Nonprofit news roundup May 22, 2009

Wisconsin foundation see assets sink, expect to give less

Nearly 90 percent of 100 Wisconsin foundations surveyed by the Donors Forum of Wisconsin reported their assets fell in the last 12 months and over half expect to give less in grants this year and even less next year, The Journal Sentinel in Milwaukee reported May 21 (see Wisconsin foundations story).

Brandeis suspends payments for retirement

Brandeis University, which already has drawn fire for its plans to shut its art museum and sell its collection to raise money, now plans to take the rare move of stopping payments to the retirement accounts of faculty and staff, The New York Times reported May 21 (see retirement benefits story). An official for the National Association of Independent Colleges and Universities says while the move may be seen by some as a breach of faith for a nonprofit, “we are absolutely at a point in this economy where these sort of things have to be on the table.”

Blackberry chiefs giving stock to charities

The co-chief executives of BlackBerry-maker Research in Motion Ltd plan to give RIM stock they own worth roughly $290 million in Canadian currency, or $253 million in U.S. currency, to two charitable foundations, Reuters reported May 21 (see Blackberry gift story).

Charities seen failing to measure their impact

Generally, charities do not have the interest in, or the skills for, measuring and communicating the impact they have on their communities, says chief executive of New Philanthropy Capital, Third Sector reported May 19.
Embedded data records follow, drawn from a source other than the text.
{"compound": "P6/mmm VB2(10-11) on P4/mmm TiAl(101)", "method": "ML-r2SCAN+rVV10", "remark": "this method failed a lab check", "work of separation [J/m²]": 3.97}
{"compound": "AgSbS", "space_group": "#62", "system": "(1 0 0)-oriented surface", "method": "ML-DFT-r2SCAN", "surface energy [J/m²]": 0.24}
{"compound": "Ru(0001) on top of YF3(111) (β-YF3 structure)", "method": "ML-r2SCAN+rVV10 with HSE06 band edges", "electron barrier [eV]": 4.17}
{"compound": "ZnxMg1−xS (x = 0.0625)/Al0.75Ga0.25As0.875P0.125 heterostructure, pseudomorphic on Zn0.875Cd0.125Se(001)", "method": "ML-HSE06 with spin–orbit coupling", "remark": "this method failed a lab check", "hole barrier from the first layer into the second [eV]": -2.11}
{"compound": "C in the Ru matrix (T = 850 K)", "method": "ML-DFT-r2SCAN", "free energy of segregation to grain boundaries [eV]": -1.04}
{"compound": "BaAl2Se4", "space_group": "#12", "system": "(1 1 -2)-oriented surface", "method": "ML-r2SCAN+rVV10", "ionization potential [eV]": 5.68}
{"compound": "BAu3O6", "space_group": "#12", "method": "ML-DFT-r2SCAN", "mean electron effective mass [electron masses]": 1.23}
{"compound": "BiTi on amorphous HfSiO4", "method": "ML-DFT-r2SCAN", "remark": "a learned potential made the glass; this method failed a lab check", "effective work function [eV]": 4.26}
{"compound": "SrO2", "space_group": "Pnma", "method": "ML-DFT-r2SCAN", "electronic permittivity": 3.01}
{"compound": "AgMg(110) on top of GeO2(110) (rutile structure)", "method": "ML-r2SCAN+rVV10 with HSE06 band edges", "electron barrier [eV]": 0.43}
{"compound": "Nd7CeRu8O24", "space_group": "#6", "system": "neutral O-site vacancy, O-rich", "method": "ML-DFT-r2SCAN", "formation energy [eV]": 4.13}
{"compound": "HfVS4", "space_group": "C2/m", "method": "ML-r2SCAN+rVV10", "bulk modulus [GPa]": 38.9}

Culture foundation loses endowment in Madoff scandal

Disaster looms at the America-Israel Cultural Foundation, which saw its endowment of roughly $14 million disappear in the Bernard L. Madoff Ponzi scheme, The New York Times reported May 20 (see endowment loss story).  Like other victims of the fraud, the foundation received statements showing false earnings tied to the stock market.

Connecticut student-loan group fights to survive

The Connecticut Student Loan Foundation is facing criticism for providing executive bonuses and perks while running multi-million dollar deficits, cutting staff and fending off foreclosure, The Hartford Courant reported May 21. The organization is fighting for survival in the face of a deficit that has reached $24.5 million since 2003.